Task: For each line below, write it out exactly as it appears.

Data shown:
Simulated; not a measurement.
{"formula": "LiTlS", "space_group": "P4/nmm", "property": "spin–orbit splittings at the band edges", "method": {"name": "r²SCAN with spin–orbit coupling", "program": "dft", "known_error": "In our tests on 11 semiconductors with no atom heavier than tellurium, r²SCAN's split-off energies were typically 5% under the measured ones (in Carrier and Wei, arXiv:cond-mat/0403409), while its gaps are usually too narrow, and its spin splittings have had only one test against measurement (Sakano et al., arXiv:1205.3005)."}, "notes": ["The bands, and so the gap, were made self-consistent with spin–orbit coupling, with no atom moved.", "The crystal has an inversion, which with time reversal keeps every level twofold, so no band's spins are split.", "Coordinates of k are in the reciprocal axes of the conventional cell.", "The remaining notes are on the crystal's structure and ground state.", "The gap in r²SCAN+rVV10 is typically 20 to 30% too narrow, by our tests.", "With spin–orbit coupling a gap in r²SCAN+rVV10 is usually too narrow, so it needn't be nearer the real one than the gap without."], "values": {"r²SCAN_gap_without_the_coupling_eV": 1.25, "r²SCAN_gap_with_the_coupling_eV": 1.1, "valence_top_at": "Γ", "conduction_bottom_at": "near k = (0.37, 0.37, 0.5)", "valence_spin_splitting_meV": 0, "valence_spin_splitting_coefficient_α_eV_Å": 0, "conduction_spin_splitting_meV": 0, "conduction_spin_splitting_coefficient_α_eV_Å": 0}, "structure": {"origin_choice": 2, "cell": {"a": 3.919, "c": 8.35}, "sites": [["Li", "2a", 0.75, 0.25, 0], ["Tl", "2c", 0.25, 0.25, 0.3427], ["S", "2c", 0.25, 0.25, 0.8288]], "relaxed_in": "r²SCAN+rVV10", "starting_structure": "a calculated one, made by putting other elements into a structure from the Materials Project or the Crystallography Open Database and relaxing it with the learned potential PET-OMat"}, "ground_state": {"method": "r²SCAN+rVV10", "program": "dft", "energy_above_hull_meV_per_atom": 34, "magnetic_order": "none"}, "notes_on_the_results": {"notes": ["Without the coupling, neither edge is a threefold level that lies clear of the other bands, so no split-off energy is given."]}, "run_times": {"this_property": ["r²SCAN single point, 2 runs (6 atoms): 5 s (64 k-points) and 7 s (294 k-points) on 4 vCPUs (Intel Xeon).", "r²SCAN single point with band energies, 3 runs (6 atoms, 64 k-points): from 5 s (bands at 20 k-points) to 8 s (bands at 64 k-points) on 4 vCPUs (Intel Xeon), summing to 19 s.", "r²SCAN+SOC single point with band energies (6 atoms, 64 k-points, with a search for the band edges over many further k-points): 8 s on 16 vCPUs (Intel Xeon).", "Together these used 4.2 vCPU-minutes."]}}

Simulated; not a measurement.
{"formula": "KCa2AcTe4", "space_group": "P2/m", "property": "effective masses", "method": {"name": "r²SCAN+rVV10 without spin–orbit coupling or phonons, as the bare bands' conductivity masses, averaged over each edge's carriers at 300 K", "program": "The DFT code and BoltzTraP2 26.3.1", "known_error": "In our tests against HSE06 with spin–orbit coupling, r²SCAN's mean masses were 8% off for the electrons of 12 semiconductors and 13% off for the holes of nine, which were mostly too light."}, "notes": ["A carrier's mass is the harmonic mean over directions.", "The distance to the next band is the least at one k-point, among the states within 0.1 eV of the edge.", "Spin–orbit coupling on its heavy atoms can change the masses markedly.", "The remaining notes are on the crystal's structure and ground state.", "The gap in r²SCAN+rVV10 is typically 20 to 30% too narrow, by our tests.", "With spin–orbit coupling a gap in r²SCAN+rVV10 is usually too narrow, so it needn't be nearer the real one than the gap without."], "structure": {"cell": {"a": 8.031, "b": 4.656, "c": 8.028, "beta": 108.69}, "sites": [["K", "1a", 0, 0, 0], ["Ca", "1e", 0.5, 0.5, 0], ["Ca", "1g", 0.5, 0, 0.5], ["Ac", "1f", 0, 0.5, 0.5], ["Te", "2m", 0.2642, 0, 0.7501], ["Te", "2n", 0.271, 0.5, 0.2645]], "relaxed_in": "r²SCAN+rVV10", "starting_structure": "a calculated one from the Alexandria database"}, "values": {"electron_mass_mₑ": 0.43, "electron_masses_by_direction_mₑ": {"along [101]": 0.29, "along b": 0.31, "along [10−1]": 3.9}, "electron_density_of_states_mass_mₑ": 0.67, "effective_density_of_conduction_states_at_300_K_per_cm3": 1.4e+19, "conduction_bottom_at": "Γ", "distance_to_the_next_conduction_band_eV": 1.68, "hole_mass_mₑ": 0.72, "hole_masses_by_direction_mₑ": {"at 2° from [101]": 0.45, "along b": 1.0, "at 2° from [10−1]": 1.1}, "hole_density_of_states_mass_mₑ": 0.75, "effective_density_of_valence_states_at_300_K_per_cm3": 1.6e+19, "valence_top_at": "Γ", "distance_to_the_next_valence_band_eV": 0.01}, "ground_state": {"method": "r²SCAN+rVV10", "program": "dft", "energy_above_hull_meV_per_atom": 44, "magnetic_order": "none"}, "run_times": {"this_property": ["r²SCAN+rVV10 single point with band energies, 6 runs (8 atoms, 32 k-points): from 11 s (bands at 63 k-points) to 40 s (bands at 320 k-points) on 16 vCPUs, summing to 2.4 min.", "BoltzTraP2, band interpolation and Boltzmann transport (8 atoms, 5 bands, 635 irreducible k-points): 23 s on 4 vCPUs (Intel Xeon).", "Together these used 40 vCPU-minutes."]}}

The answer:
Simulated; not a measurement.
{"formula": "LiTlS", "space_group": "P4/nmm", "property": "spin–orbit splittings at the band edges", "method": {"name": "r²SCAN with spin–orbit coupling", "program": "dft", "known_error": "In our tests on 11 semiconductors with no atom heavier than tellurium, r²SCAN's split-off energies were typically 5% under the measured ones (in Carrier and Wei, arXiv:cond-mat/0403409), while its gaps are usually too narrow, and its spin splittings have had only one test against measurement (Sakano et al., arXiv:1205.3005)."}, "notes": ["The bands, and so the gap, were made self-consistent with spin–orbit coupling, with no atom moved.", "The crystal has an inversion, which with time reversal keeps every level twofold, so no band's spins are split.", "Coordinates of k are in the reciprocal axes of the conventional cell.", "The remaining notes are on the crystal's structure and ground state.", "The gap in r²SCAN+rVV10 is typically 20 to 30% too narrow, by our tests.", "With spin–orbit coupling a gap in r²SCAN+rVV10 is usually too narrow, so it needn't be nearer the real one than the gap without."], "values": {"r²SCAN_gap_without_the_coupling_eV": 1.25, "r²SCAN_gap_with_the_coupling_eV": 1.1, "valence_top_at": "Γ", "conduction_bottom_at": "near k = (0.37, 0.37, 0.5)", "valence_spin_splitting_meV": 0, "valence_spin_splitting_coefficient_α_eV_Å": 0, "conduction_spin_splitting_meV": 0, "conduction_spin_splitting_coefficient_α_eV_Å": 0}, "structure": {"origin_choice": 2, "cell": {"a": 3.919, "c": 8.35}, "sites": [["Li", "2a", 0.75, 0.25, 0], ["Tl", "2c", 0.25, 0.25, 0.3427], ["S", "2c", 0.25, 0.25, 0.8288]], "relaxed_in": "r²SCAN+rVV10", "starting_structure": "a calculated one, made by putting other elements into a structure from the Materials Project or the Crystallography Open Database and relaxing it with the learned potential PET-OMat"}, "ground_state": {"method": "r²SCAN+rVV10", "program": "dft", "energy_above_hull_meV_per_atom": 34, "magnetic_order": "none"}, "notes_on_the_results": {"notes": ["Without the coupling, neither edge is a threefold level that lies clear of the other bands, so no split-off energy is given."]}, "run_times": {"this_property": ["r²SCAN single point, 2 runs (6 atoms): 5 s (64 k-points) and 7 s (294 k-points) on 4 vCPUs (Intel Xeon).", "r²SCAN single point with band energies, 3 runs (6 atoms, 64 k-points): from 5 s (bands at 20 k-points) to 8 s (bands at 64 k-points) on 4 vCPUs (Intel Xeon), summing to 19 s.", "r²SCAN+SOC single point with band energies (6 atoms, 64 k-points, with a search for the band edges over many further k-points): 8 s on 16 vCPUs (Intel Xeon).", "Together these used 4.2 vCPU-minutes."]}}

Simulated; not a measurement.
{"formula": "KCa2AcTe4", "space_group": "P2/m", "property": "effective masses", "method": {"name": "r²SCAN+rVV10 without spin–orbit coupling or phonons, as the bare bands' conductivity masses, averaged over each edge's carriers at 300 K", "program": "The DFT code and BoltzTraP2 26.3.1", "known_error": "In our tests against HSE06 with spin–orbit coupling, r²SCAN's mean masses were 8% off for the electrons of 12 semiconductors and 13% off for the holes of nine, which were mostly too light."}, "notes": ["A carrier's mass is the harmonic mean over directions.", "The distance to the next band is the least at one k-point, among the states within 0.1 eV of the edge.", "Spin–orbit coupling on its heavy atoms can change the masses markedly.", "The remaining notes are on the crystal's structure and ground state.", "The gap in r²SCAN+rVV10 is typically 20 to 30% too narrow, by our tests.", "With spin–orbit coupling a gap in r²SCAN+rVV10 is usually too narrow, so it needn't be nearer the real one than the gap without."], "structure": {"cell": {"a": 8.031, "b": 4.656, "c": 8.028, "beta": 108.69}, "sites": [["K", "1a", 0, 0, 0], ["Ca", "1e", 0.5, 0.5, 0], ["Ca", "1g", 0.5, 0, 0.5], ["Ac", "1f", 0, 0.5, 0.5], ["Te", "2m", 0.2642, 0, 0.7501], ["Te", "2n", 0.271, 0.5, 0.2645]], "relaxed_in": "r²SCAN+rVV10", "starting_structure": "a calculated one from the Alexandria database"}, "values": {"electron_mass_mₑ": 0.43, "electron_masses_by_direction_mₑ": {"along [101]": 0.29, "along b": 0.31, "along [10−1]": 3.9}, "electron_density_of_states_mass_mₑ": 0.67, "effective_density_of_conduction_states_at_300_K_per_cm3": 1.4e+19, "conduction_bottom_at": "Γ", "distance_to_the_next_conduction_band_eV": 1.68, "hole_mass_mₑ": 0.72, "hole_masses_by_direction_mₑ": {"at 2° from [101]": 0.45, "along b": 1.0, "at 2° from [10−1]": 1.1}, "hole_density_of_states_mass_mₑ": 0.75, "effective_density_of_valence_states_at_300_K_per_cm3": 1.6e+19, "valence_top_at": "Γ", "distance_to_the_next_valence_band_eV": 0.01}, "ground_state": {"method": "r²SCAN+rVV10", "program": "dft", "energy_above_hull_meV_per_atom": 44, "magnetic_order": "none"}, "run_times": {"this_property": ["r²SCAN+rVV10 single point with band energies, 6 runs (8 atoms, 32 k-points): from 11 s (bands at 63 k-points) to 40 s (bands at 320 k-points) on 16 vCPUs, summing to 2.4 min.", "BoltzTraP2, band interpolation and Boltzmann transport (8 atoms, 5 bands, 635 irreducible k-points): 23 s on 4 vCPUs (Intel Xeon).", "Together these used 40 vCPU-minutes."]}}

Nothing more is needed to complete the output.